» **Activity**: Make an exact copy of the lines below.
=== Information provided ===
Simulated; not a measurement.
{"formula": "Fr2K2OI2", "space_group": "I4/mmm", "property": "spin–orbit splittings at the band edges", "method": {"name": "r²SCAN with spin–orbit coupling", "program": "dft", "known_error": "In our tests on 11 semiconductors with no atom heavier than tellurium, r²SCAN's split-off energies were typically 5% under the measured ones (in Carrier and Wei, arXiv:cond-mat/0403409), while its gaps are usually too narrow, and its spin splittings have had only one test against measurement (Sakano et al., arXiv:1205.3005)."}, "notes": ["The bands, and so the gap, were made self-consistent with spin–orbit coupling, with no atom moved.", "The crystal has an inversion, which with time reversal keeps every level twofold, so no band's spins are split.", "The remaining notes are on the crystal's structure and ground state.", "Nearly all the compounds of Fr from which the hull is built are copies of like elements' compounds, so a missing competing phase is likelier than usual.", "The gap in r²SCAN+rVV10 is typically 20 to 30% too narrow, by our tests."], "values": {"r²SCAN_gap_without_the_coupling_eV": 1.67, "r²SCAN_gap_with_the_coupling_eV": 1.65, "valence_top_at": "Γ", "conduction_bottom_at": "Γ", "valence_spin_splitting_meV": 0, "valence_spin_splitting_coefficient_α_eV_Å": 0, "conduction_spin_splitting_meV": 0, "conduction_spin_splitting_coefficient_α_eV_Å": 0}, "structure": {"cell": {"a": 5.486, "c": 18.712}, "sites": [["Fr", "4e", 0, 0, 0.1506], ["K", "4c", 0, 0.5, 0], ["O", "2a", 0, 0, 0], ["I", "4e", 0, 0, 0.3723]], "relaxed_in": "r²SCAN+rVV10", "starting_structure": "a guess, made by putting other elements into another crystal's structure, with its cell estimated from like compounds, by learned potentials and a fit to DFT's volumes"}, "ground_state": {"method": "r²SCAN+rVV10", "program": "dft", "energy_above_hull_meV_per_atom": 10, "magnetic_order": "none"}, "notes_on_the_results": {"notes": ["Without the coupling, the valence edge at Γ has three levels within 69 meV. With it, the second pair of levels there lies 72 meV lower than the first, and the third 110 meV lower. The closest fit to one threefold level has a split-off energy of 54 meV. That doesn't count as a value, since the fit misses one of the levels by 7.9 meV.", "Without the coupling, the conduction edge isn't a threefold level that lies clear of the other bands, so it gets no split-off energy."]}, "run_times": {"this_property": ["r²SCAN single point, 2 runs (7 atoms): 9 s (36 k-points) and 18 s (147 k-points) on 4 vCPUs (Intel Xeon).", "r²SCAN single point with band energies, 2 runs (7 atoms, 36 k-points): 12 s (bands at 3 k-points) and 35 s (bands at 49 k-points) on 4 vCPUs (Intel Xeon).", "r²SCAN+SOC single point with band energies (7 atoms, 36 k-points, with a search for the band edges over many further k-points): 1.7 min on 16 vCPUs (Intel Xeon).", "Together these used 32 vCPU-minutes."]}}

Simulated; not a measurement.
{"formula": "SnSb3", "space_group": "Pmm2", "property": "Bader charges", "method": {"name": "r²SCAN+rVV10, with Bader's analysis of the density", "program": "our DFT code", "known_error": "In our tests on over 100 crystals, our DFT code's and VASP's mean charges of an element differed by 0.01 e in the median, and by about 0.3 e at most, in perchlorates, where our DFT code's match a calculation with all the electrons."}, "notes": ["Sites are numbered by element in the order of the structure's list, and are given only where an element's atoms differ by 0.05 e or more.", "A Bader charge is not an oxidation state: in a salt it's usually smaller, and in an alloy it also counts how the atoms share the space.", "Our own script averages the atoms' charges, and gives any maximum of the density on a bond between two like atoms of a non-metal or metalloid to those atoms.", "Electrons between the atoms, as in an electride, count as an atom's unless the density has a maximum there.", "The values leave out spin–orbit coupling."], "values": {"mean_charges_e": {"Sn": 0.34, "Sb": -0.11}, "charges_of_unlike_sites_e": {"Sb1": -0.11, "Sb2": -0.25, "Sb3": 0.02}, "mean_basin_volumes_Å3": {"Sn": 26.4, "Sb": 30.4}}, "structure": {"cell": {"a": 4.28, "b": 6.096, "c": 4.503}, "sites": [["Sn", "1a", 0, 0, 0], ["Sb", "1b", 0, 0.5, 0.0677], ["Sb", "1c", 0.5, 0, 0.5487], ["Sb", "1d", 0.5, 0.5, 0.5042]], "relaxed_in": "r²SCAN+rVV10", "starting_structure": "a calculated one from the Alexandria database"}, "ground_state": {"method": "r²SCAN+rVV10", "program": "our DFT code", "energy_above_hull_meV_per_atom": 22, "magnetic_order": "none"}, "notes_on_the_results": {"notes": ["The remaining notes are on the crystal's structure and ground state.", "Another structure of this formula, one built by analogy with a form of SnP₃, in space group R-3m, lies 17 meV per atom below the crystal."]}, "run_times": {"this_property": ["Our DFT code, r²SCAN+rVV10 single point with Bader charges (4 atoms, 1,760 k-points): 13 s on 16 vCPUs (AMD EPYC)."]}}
===
» **Task response**:
Simulated; not a measurement.
{"formula": "Fr2K2OI2", "space_group": "I4/mmm", "property": "spin–orbit splittings at the band edges", "method": {"name": "r²SCAN with spin–orbit coupling", "program": "dft", "known_error": "In our tests on 11 semiconductors with no atom heavier than tellurium, r²SCAN's split-off energies were typically 5% under the measured ones (in Carrier and Wei, arXiv:cond-mat/0403409), while its gaps are usually too narrow, and its spin splittings have had only one test against measurement (Sakano et al., arXiv:1205.3005)."}, "notes": ["The bands, and so the gap, were made self-consistent with spin–orbit coupling, with no atom moved.", "The crystal has an inversion, which with time reversal keeps every level twofold, so no band's spins are split.", "The remaining notes are on the crystal's structure and ground state.", "Nearly all the compounds of Fr from which the hull is built are copies of like elements' compounds, so a missing competing phase is likelier than usual.", "The gap in r²SCAN+rVV10 is typically 20 to 30% too narrow, by our tests."], "values": {"r²SCAN_gap_without_the_coupling_eV": 1.67, "r²SCAN_gap_with_the_coupling_eV": 1.65, "valence_top_at": "Γ", "conduction_bottom_at": "Γ", "valence_spin_splitting_meV": 0, "valence_spin_splitting_coefficient_α_eV_Å": 0, "conduction_spin_splitting_meV": 0, "conduction_spin_splitting_coefficient_α_eV_Å": 0}, "structure": {"cell": {"a": 5.486, "c": 18.712}, "sites": [["Fr", "4e", 0, 0, 0.1506], ["K", "4c", 0, 0.5, 0], ["O", "2a", 0, 0, 0], ["I", "4e", 0, 0, 0.3723]], "relaxed_in": "r²SCAN+rVV10", "starting_structure": "a guess, made by putting other elements into another crystal's structure, with its cell estimated from like compounds, by learned potentials and a fit to DFT's volumes"}, "ground_state": {"method": "r²SCAN+rVV10", "program": "dft", "energy_above_hull_meV_per_atom": 10, "magnetic_order": "none"}, "notes_on_the_results": {"notes": ["Without the coupling, the valence edge at Γ has three levels within 69 meV. With it, the second pair of levels there lies 72 meV lower than the first, and the third 110 meV lower. The closest fit to one threefold level has a split-off energy of 54 meV. That doesn't count as a value, since the fit misses one of the levels by 7.9 meV.", "Without the coupling, the conduction edge isn't a threefold level that lies clear of the other bands, so it gets no split-off energy."]}, "run_times": {"this_property": ["r²SCAN single point, 2 runs (7 atoms): 9 s (36 k-points) and 18 s (147 k-points) on 4 vCPUs (Intel Xeon).", "r²SCAN single point with band energies, 2 runs (7 atoms, 36 k-points): 12 s (bands at 3 k-points) and 35 s (bands at 49 k-points) on 4 vCPUs (Intel Xeon).", "r²SCAN+SOC single point with band energies (7 atoms, 36 k-points, with a search for the band edges over many further k-points): 1.7 min on 16 vCPUs (Intel Xeon).", "Together these used 32 vCPU-minutes."]}}

Simulated; not a measurement.
{"formula": "SnSb3", "space_group": "Pmm2", "property": "Bader charges", "method": {"name": "r²SCAN+rVV10, with Bader's analysis of the density", "program": "our DFT code", "known_error": "In our tests on over 100 crystals, our DFT code's and VASP's mean charges of an element differed by 0.01 e in the median, and by about 0.3 e at most, in perchlorates, where our DFT code's match a calculation with all the electrons."}, "notes": ["Sites are numbered by element in the order of the structure's list, and are given only where an element's atoms differ by 0.05 e or more.", "A Bader charge is not an oxidation state: in a salt it's usually smaller, and in an alloy it also counts how the atoms share the space.", "Our own script averages the atoms' charges, and gives any maximum of the density on a bond between two like atoms of a non-metal or metalloid to those atoms.", "Electrons between the atoms, as in an electride, count as an atom's unless the density has a maximum there.", "The values leave out spin–orbit coupling."], "values": {"mean_charges_e": {"Sn": 0.34, "Sb": -0.11}, "charges_of_unlike_sites_e": {"Sb1": -0.11, "Sb2": -0.25, "Sb3": 0.02}, "mean_basin_volumes_Å3": {"Sn": 26.4, "Sb": 30.4}}, "structure": {"cell": {"a": 4.28, "b": 6.096, "c": 4.503}, "sites": [["Sn", "1a", 0, 0, 0], ["Sb", "1b", 0, 0.5, 0.0677], ["Sb", "1c", 0.5, 0, 0.5487], ["Sb", "1d", 0.5, 0.5, 0.5042]], "relaxed_in": "r²SCAN+rVV10", "starting_structure": "a calculated one from the Alexandria database"}, "ground_state": {"method": "r²SCAN+rVV10", "program": "our DFT code", "energy_above_hull_meV_per_atom": 22, "magnetic_order": "none"}, "notes_on_the_results": {"notes": ["The remaining notes are on the crystal's structure and ground state.", "Another structure of this formula, one built by analogy with a form of SnP₃, in space group R-3m, lies 17 meV per atom below the crystal."]}, "run_times": {"this_property": ["Our DFT code, r²SCAN+rVV10 single point with Bader charges (4 atoms, 1,760 k-points): 13 s on 16 vCPUs (AMD EPYC)."]}}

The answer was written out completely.